Normal Distribution Coloring Sheets

I’ve made a Normal Distribution Coloring Sheet and posted it in my Mathematical Knitting Gallery, Sonderknitting.

I thought it would be fun to talk more about it and show some examples.

The reason it’s in my Mathematical Knitting Gallery is that the idea began with knitting.

First, it was my Probability Scarf. I read this idea somewhere. Just choose six colors that look good together. Knit the scarf lengthwise. Assign the numbers 1 through 6 to the six colors. For each row, roll a die to decide which color to use on that row. Flip a coin to decide whether to knit or purl.

Here’s how that scarf came out:

Probability_Scarf

But in this scarf, all the colors are equally likely.
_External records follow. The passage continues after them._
First-principles data

* Al8 Fe2 Ta3 Zr7 (Cm, no. 8): the learned potential PET-OMATPES, at its own relaxed structure and not DFT's volume V after geometry optimisation with a machine-learned force field 17.73 Å³/atom, MLFF-predicted E_form after MLFF relaxation -0.380 eV atom⁻¹, energy relative to competing phases from a machine-learning potential at its own optimized geometries 60 meV atom⁻¹
* Lu2 Mg1 O6 Ti1 (P21/c, no. 14): DFT (r2SCAN) volume 10.7 Å³/atom
* Ag2 Ga1 Mn1 O4 (C2/m, no. 12): DFT (r2SCAN) formation enthalpy -1.41 eV atom⁻¹
* Ir1 O3 Sr1 (R-3c, no. 167): DFT (r2SCAN) density ρ 8.87 g/cm^3, cohesive energy (E_coh) 5.28 eV atom⁻¹, total DOS at the Fermi energy 0.369 per eV per atom
* B2 Ge1 Ir5 Sc2 (P4/mbm, no. 127): DFT (PBE) magnetization M 0.00 Bohr magnetons per atom
* Cs2As3 (Fmmm): diffusion Monte Carlo on cohesion (with LDA's fixed nodes) DMC cohesive energy 2.57 eV atom⁻¹
* ilmenite-type NaNbO3 (R-3): the Bethe-Salpeter equation (on r²SCAN's bands) BSE binding energy of the lowest singlet exciton 1.434 eV, E(first bright exciton) − E(S1) 137 meV, E(first non-dark singlet) − E(S1) 35 meV, total oscillator strength per unit volume of the lowest-energy bright exciton 0.28 per nm³, lowest bright exciton oscillator strength for optimally polarised light 0.4 per nm³, exciton singlet–triplet splitting 226.6 meV
* LiHCO3·H2O (Pc, no. 7): r²SCAN+rVV10 magnetization M 0.00 Bohr magnetons per atom
* C2 Cl2 F1 N1 S1 (P212121, no. 19): r²SCAN+D4 volume 19.8 Å³/atom; vs measured: volume = 20.56 Å³/atom (193 K, diffraction)
* Ca1 F8 Hf1 Li2 (I-4, no. 82): hybrid DFT (HSE06) formation enthalpy -3.73 eV atom⁻¹
* Al4 Mg2 S5 Te3 (P1, no. 1): DFT (r2SCAN) magnetization M 0.00 Bohr magnetons per atom
* RuVO5 (Cmcm): hybrid DFT (HSE06) Heyd–Scuseria–Ernzerhof (HSE06) energy gap Eg 1.79 eV
* Li1 Mn2 O6 P1 (P-1, no. 2), element: Li: r²SCAN+U E_hull after complete Li extraction 92 meV atom⁻¹
* Au1 Cl8 Fe1 Li4 (Cmmm, no. 65): r²SCAN+U volume 20.7 Å³/atom
* Cr2 Fe1 S4 (R-3m, no. 166): DFT (PBE) density ρ 3.81 g/cm^3, E_hull (compound itself excluded from the hull) 106 meV atom⁻¹, cohesive energy (E_coh) 4.19 eV atom⁻¹, total DOS at the Fermi energy 0.54 per eV per atom; vs measured: Cr2 Fe1 S4 (daubréelite, Fd-3m): density = 3.81 g/cm³ (measured density, natural mineral)
* EuNi2Sb2 (I4/mmm): DFT (PBE) maximum magnetic moment on an individual atom 6.79 μ_B, saturation magnetization 0.00 T, modulus of the electron spin polarization P(EF) 0.0 %, ferromagnetic stabilization energy relative to the lowest competing magnetic order -6 meV per magnetic atom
compound; space group; system; method; remark; volume per atom [Å3/atom]; measured
cubic inverse perovskite Ca3GeO; -; -; SG4; -; 20.6; volume = 21.14 Å³/atom (diffraction)
In4N2PAs; Pmm2; -; MACE-MPA-0 (machine-learned potential); -; 21.1; -
HfCoNiSi3; R3m; at 2 GPa; r²SCAN-L; -; 14.3; -
antifluorite Na2O; -; -; GGA-PBEsol; -; 14.1; volume = 14.25 Å³/atom (diffraction)
Ru2Cu2Zn3Cd; Fmmm; -; GGA-PBEsol; -; 13.5; -
Mg2ScTaO6; R3; -; MACE-MPA-0 (machine-learned potential); -; 11.3; -
chalcopyrite ZnSiP2; -; at 2.5 GPa; MACE-MPA-0 (machine-learned potential); -; 19.1; -
NbNiPt; C2/c; +1.5% biaxial strain in the (001) plane; r²SCAN; -; 14.7; -
ScAgPdIn; F-43m; -; r²SCAN+rVV10; -; 18.0; -
MnPbO3; R-3; -; GGA-PBEsol; -; 15.0; -
NaGaS2; P-3m1; -; vdW-DF-C09; -; 18.8; -
YCdGa; P63mc; at 4 GPa; r²SCAN+SOC; -; 21.3; -
ordered Cd0.8Hg0.2S; I-4m2; -; optB88-vdW; -; 26.0; -
VPtGa; P63/mmc; -; MS0; "not the ground state; doubtful"; 14.1; -
Au2AgCu; Immm; -; BEEF-vdW; -; 17.1; -
MgNbSb; P4/nmm; -; rev-vdW-DF2; -; 21.4; -
MgAg2SnS4; P-42m; -; r²SCAN+D3(BJ)-ATM; -; 23.5; -
Mo4Rh; R-3m; -; optB86b-vdW; -; 15.3; -
PtPd2; Cmcm; -; r²SCAN; -; 15.0; -
Sr4SnTe5; R-3m; -; HSE06; -; 36.6; -
AlP; P42/mnm; +1.5% biaxial strain in the (100) plane; PET-OMat-S+D3(BJ) (machine-learned potential); -; 21.0; -
BTaO4; F-43m; -; HSEsol; -; 18.0; BTaO4 (I41/amd): volume = 8.82 Å³/atom (diffraction)
PbSiGe2; C2/m; -; LDA; -; 24.5; -
BeZn3S2Se2; Amm2; -; LDA; -; 18.7; -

This is called a uniform distribution. What if the colors were chosen from a normal distribution, a bell-shaped curve? That’s what I did with Jade’s Outliers Scarf, using bright colors for the outliers, plainer colors for the middle of the curve.

OutliersScarf

But then I thought it would be fun — and much, much quicker — to do this with colored pencils or crayons. So I made a coloring sheet that is just a grid. But the instructions explain how to use random numbers chosen from a normal distribution to color the sections in the grid.
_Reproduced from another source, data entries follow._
1. PbMgSSe [Pmm2]: PBEsol E_f -0.81 eV per atom
2. LaZn3Si2 [P6/mmm]: SevenNet-l3i5 (machine-learned potential) E_f -0.22 eV per atom
3. Cs₃Gd₂Cl₆Br₃ [R3̄c, no. 167]: PBE+U E_f -2.50 eV per atom
4. Mg3S2Se [Cm]: PBEsol E_f -1.35 eV per atom
5. Co2NiGe [Fm-3m]: PBE E_f -0.06 eV per atom
6. Sn₂SSe₂Te [P3m1, no. 156]: r2SCAN (remark: doubtful: it includes the strain energy of another functional's geometry) E_f -0.09 eV per atom
7. MgAl₂As₂ [R3̄m, no. 166]: PBE+D3(BJ) E_f -0.31 eV per atom
8. CdHgSnTe4 [I-4]: PBE+D3(BJ) (remark: doubtful: it includes the strain energy of another functional's geometry) E_f -0.18 eV per atom
9. silver aluminum oxide [P4/mmm, no. 123]: PBE+D3(BJ) E_f -1.35 eV per atom
10. ZrSeTe [P-6m2]: rev-vdW-DF2 E_f -0.98 eV per atom
11. Mn₃Cu₃ZnAl₅ [P4mm, no. 99]: PBE (remark: doubtful: it includes the strain energy of another functional's geometry) E_f -0.20 eV per atom
12. CrVS₄ [P6̄m2, no. 187]: PET-OMat-S (machine-learned potential) (remark: doubtful: it includes the strain energy of another functional's geometry) E_f -0.75 eV per atom
13. ordered Ta₀.₂₅Nb₀.₇₅P [Cmmm, no. 65]: PBE E_f -0.59 eV per atom
14. YPd2Si2 [I4/mmm]: PET-OMat-S (machine-learned potential) E_f -0.95 eV per atom
15. SbFeO₃ [R3m, no. 160]: vdW-DF-C09 (remark: not the ground state; doubtful: it includes the strain energy of another functional's geometry) E_f -1.30 eV per atom
16. La₂Pd₃IrSn₄ [P4mm, no. 99]: AM05 (remark: doubtful: it includes the strain energy of another functional's geometry) E_f -0.75 eV per atom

First-principles data

Calculations on Rb₂AuH₅ (space group #107) with DFT (LDA) yield a theoretical E_gap of 1.51 eV. With hybrid DFT (HSE06), we obtain for Ti₂TaAl₃ (space group #65) a theoretical E_gap of 0.00 eV. With DFT-PBEsol, we obtain for RhAuSn₂ (space group #164) a theoretical E_gap of 0.00 eV. With hybrid DFT (HSE06), we obtain for SrPd2Sn2 (space group I4/mmm) a theoretical E_gap of 0.00 eV. Calculations on L12 Pd3Sn (space group Pm-3m) (+3% biaxial strain in the (110) plane) with rSCAN yield a theoretical E_gap of 0.00 eV. With DFT (r2SCAN), we obtain for RhPtAl₂ (space group #47) a theoretical E_gap of 0.00 eV. Calculations on GeSi₂ (space group #141) with hybrid DFT (HSE06) yield a theoretical E_gap of 1.08 eV. Calculations on NbP₂ (space group #71) with HSEsol yield a theoretical E_gap of 0.00 eV. With MS-PBEl, we obtain for CaLaZr₂O₆ (space group #155) (on the lattice of CaLaTi2O6) a theoretical E_gap of 0.00 eV. With HISS, we obtain for In₃AlNSb₃ (space group #38) a theoretical E_gap of 0.00 eV. Calculations on BaBi₂Al₂O₇ (space group #155) with DFT (LDA) yield a theoretical E_gap of 3.44 eV. With GW (G0W0@HSE06), we obtain for Mo3TeS2Se3 (space group Cm) a theoretical E_gap of 1.35 eV.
First-principles data

When the reaction WOCl2* → WOCl* + Cl* on Si-terminated tetragonal WSi2(112) is calculated with rev-vdW-DF2, the breaking W-Cl bond distance at the TS is 3.07 Å, the ν‡ (magnitude of the imaginary frequency, fixed slab) is 68 1/cm, the Q_ads^TS (Bader, net) is -1.75 e and the zero-point energy contribution to the forward activation barrier is -0.01 eV.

First-principles data

At the GGA-PBEsol level, Cu₂MnZr in P4mm, tetragonal (in the ZrTiCu₂ lattice) shows a mean distance to the closest neighbouring atom of 2.657 Å and a mean first-shell distance ⟨R⟩ for the Mn site of 2.726 Å. According to GGA-PBEsol, Ta₂YLaO₈ in P2, monoclinic has a calculated bandgap of 3.88 eV.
First-principles data

HSE06@PBE gives ordered In0.75Al0.25P0.5As0.5 in No. 25 (-1.5% biaxial strain in the (001) plane) a calculated band gap of 1.04 eV.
| Compound | Space group | Method | Result | experimental value |
|---|---|---|---|---|
| InAg₂Er | Fm3̄m | DFT-r2SCAN | E_f -0.4 eV per atom | - |
| CuSrSeF | P4/nmm | DFT-r2SCAN | pressure derivative of the average refractive index (dn/dP) 1.49 10⁻³ per GPa; max. stress optical coefficient (SOC) 23.4 per TPa; largest longitudinal-mode acousto-optic figure of merit 4.99 10⁻¹⁵ s³/kg | - |
| OsTbPO | P4/nmm | DFT-r2SCAN | density ρ 10.44 g cm⁻³; decomposition energy ΔEd (compound minus competing phases) -8 meV/atom; density of states at the Fermi energy 0.18 per eV per atom | - |
| B33 PtHf | - | DFT-r2SCAN | density ρ 16.63 g cm⁻³; decomposition energy ΔEd (compound minus competing phases) -158 meV/atom; cohesive energy Ec 7.24 eV per atom; density of states at the Fermi energy 0.40 per eV per atom | - |
| B2S3 | P1 | DFT-r2SCAN | density ρ 1.77 g cm⁻³; decomposition energy ΔEd (compound minus competing phases) 25 meV/atom; cohesive energy Ec 4.72 eV per atom | B2S3 (amorphous, vitreous): density = 1.55 g/cm³; B2S3 (phase not stated): cohesive energy = 4.4 eV per atom (heats of formation) |
| Na₂O₂ | P6̄m2 | r2SCAN+rVV10 | E_f -1.2 eV per atom | Na2O2 (P-62m): formation enthalpy = -531.2 kJ/mol, or -1.376 eV/atom (single crystal, 298 K) |
| Sn₃ZnCuP₅ | C2 | r2SCAN+rVV10 | maximum eigenvalue of the hole effective-mass tensor 4.86 m_0; splitting between the top two valence bands at the VBM 0.11 eV; smallest vertical gap to the next band up among states near the conduction band edge 0.36 eV; minimum splitting between the top two valence bands near the VBM 0.04 eV; abs(Ec↑ − Ec↓) 0.00 eV; splitting between the spin-up and spin-down valence band maxima 0.00 eV | - |
| PbSc₃C | Pm3̄m | DFT-PBEsol | net magnetization 0.0 Bohr magnetons per atom | - |
| fergusonite LaNbO4 | C2/c | DFT-HSE06 | calculated band gap 5.4 eV | optical gap = 4.35 eV (from a fit that allows for excitons, at an unstated temperature, by diffuse reflectance, on a powder) |
| Al₂PdLi | Fm3̄m | DFT-r2SCAN | volume per atom 14 Å³/atom | volume = 13.81 Å³/atom (diffraction) |
| BaTeO₃ | P2₁/m | r2SCAN+rVV10 | volume per atom 18 Å³/atom | volume = 18.76 Å³/atom (diffraction) |
| Na3MgPd2Cd4 | P4/mbm | DFT-r2SCAN | decomposition energy ΔEd (compound minus competing phases) 65 meV/atom; density of states at the Fermi energy 0.32 per eV per atom | - |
DFT results

[PBE] ZnAl6SiN8 in Pm: static relative permittivity = 9.2
[PBEsol] ordered Ge0.5Si2.5N4 in R-3m, (0001)-plane biaxial strain: -0.75%: static relative permittivity = 13.0
[PBE+D3(BJ)] AgAsNF in R3m, using the NaAsNF cell parameters: static relative permittivity = 26.9
[PBEsol] SnSiO4 in Cmmm, +0.5% biaxial strain in the (001) plane: static relative permittivity = 12.9
[r²SCAN] t-ZrO2: static relative permittivity = 55.5; vs expt.: static permittivity 26 (tetragonal, ceramic, 298 K, at 100 kHz)
[PBEsol] ordered AlP0.25Sb0.25As0.5 in I-4, biaxially strained by +2.4% in the (001) plane, cell otherwise fixed (remark: doubtful): static relative permittivity = 12.5
[PBEsol] rock-salt SrO: static relative permittivity = 19.2; vs expt.: static permittivity 13.1 (rocksalt)
[PBEsol] hexagonal Li3Sb, pressurized to 1.5 GPa: static relative permittivity = 11.9
[PBE+D3(BJ)] CdCl2 in R-3m, +2% biaxial strain in the (0001) plane, other dimensions held: static relative permittivity = 7.3
[PBE+D3(BJ)] BiYO2Te in I4mm, under uniaxial strain of +2.4% in the [100] direction, other dimensions fixed (remark: doubtful): static relative permittivity = 67.2
[PBEsol] BeZnS2 in P3m1: static relative permittivity = 8.1
[PBE] cubic SrF2, pressurized to 2 GPa: static relative permittivity = 7.2; vs expt.: SrF2 (fluorite, Fm-3m) at ambient pressure: static permittivity 6.5 (298 K)
[PBE+D3(BJ)] 2H β-GaSe (remark: doubtful): static relative permittivity = 10.1; vs expt.: static permittivity 10.6 (hexagonal, in the basal plane)
[PBE] KAgSiF6 in F-43m: static relative permittivity = 6.9
[LDA] Na3OCl in Pm-3m, (001)-plane biaxial strain: -1%: static relative permittivity = 14.1
[PBEsol] MgO, (111)-plane biaxial strain: +1.5%: static relative permittivity = 10.8; vs expt.: unstrained MgO (periclase, Fm-3m): static permittivity 9.8
[LDA] HfSnO4 in Cmmm: static relative permittivity = 16.3
[PBE] TiO2 in R32: static relative permittivity = 6.4; vs expt.: TiO2 (phase not stated): static permittivity 85 (at 1 MHz)
[PBE] Al3P2As in P3m1, -0.5% uniaxial strain along [0001]: static relative permittivity = 10.8
[PBE] ordered Mg0.5Zn0.5O in P3m1, (10-10)-plane biaxial strain: +2%: static relative permittivity = 8.2
[PBEsol] AgScO2 in P6_3/mmc: static relative permittivity = 13.2
[PBEsol] ScAl5N6 in C2/m, under uniaxial strain of -2% in the [010] direction: static relative permittivity = 22.8
[r²SCAN] SD-Li2PNO2: static relative permittivity = 6.3
[PBEsol] 3R-CuRhO2 (remark: doubtful): static relative permittivity = 13.4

DFT results

KFePb2O6 (space group R3) by DFT-PBEsol (remark: not the ground state; without LO-TO splitting) → highest Γ-point phonon frequency 595 cm^-1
First-principles data

| crystal | symmetry | system | theory | result |
|---|---|---|---|---|
| tetragonal ZrPd2Ag | P4/mmm | - | DFT-r2SCAN | E_f -0.55 eV/atom |
| Mg3TiRh4 | P4/mmm | Pt substituting for Rh, 1 in 16 | PET-OMat-S (machine-learned potential) | ΔE_sub -0.72 eV |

r²SCAN+U+rVV10 gives CaInVCl6 (No. 149) a zz component of the Ca electric-field-gradient tensor in its principal axis system of 1.27 ×10²¹ V/m², an asymmetry parameter of the electric field gradient at Ca of 0.00, a modulus of the calcium nuclear quadrupole coupling e²Qq/h of 1.26 MHz, a highest nuclear quadrupole resonance frequency of calcium of 0.269 MHz, a zz component of the In electric-field-gradient tensor in its principal axis system of -1.54 ×10²¹ V/m² and an asymmetry parameter of the electric field gradient at In of 0.00.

The scarf used three colors, plus a rainbow yarn for the outliers. I decided to use four shades of colored pencils: dark blue for within half a standard deviation of the mean, dark purple for between one-half and one standard deviation, green for one to one and a half standard deviations, and light blue for one and a half to two standard deviations from the mean. Then I used a red marker for the outliers more than 2 standard deviations out from the mean. (I may try this in a scarf, so it was nice to check how it looks first.)

Here’s how it turned out:

normal_distribution_hand_colored_small

Since a lot of characteristics in people or in nature have a normal distribution, this gives a good feel for how people vary. It also explains why the outliers might feel like oddballs. And why one outlier might have a hard time finding another like themselves. But don’t change, outliers! You are what makes life beautiful!

I’m still going to try some other color schemes. I’m thinking it might be time to buy some colored pencils with more shades.

But meanwhile, it occurred to me that I could get more shades if I used computer coloring.

My grid is a table in Microsoft Word. And you have the option of coloring each cell, specifying a number between 0 and 255 for the red, green, and blue elements in RGB mode.

So I went back to random.org and generated numbers from a normal distribution with 128 (right in the middle) as the mean and 42 as the standard deviation. So the only way the numbers would go past 0 or 255 would be more than 3 standard deviations out from the mean. (With 990 numbers generated, only one did.) I’m thinking about doing it again using a standard deviation of 64, in which case there would be more variation, and you’d have more using 0 or 255.

It was interesting to do. The majority turned out to be grayish. You’d get the brightest squares when one element was very different from the other two.

colored_normal_distribution

It took a long time — I’m sure it would be fairly simple to create a program that would generate one of these charts, so maybe I’ll do that sometime in the future. I’m also thinking about doing the same thing but using the HSL color model available in Word. HSL stands for Hue, Saturation, and Lightness — but it also uses numbers 0 to 255 for each one.

Meanwhile, I feel like my intuitive grasp of the normal distribution has grown.

But mostly, I think these are pretty.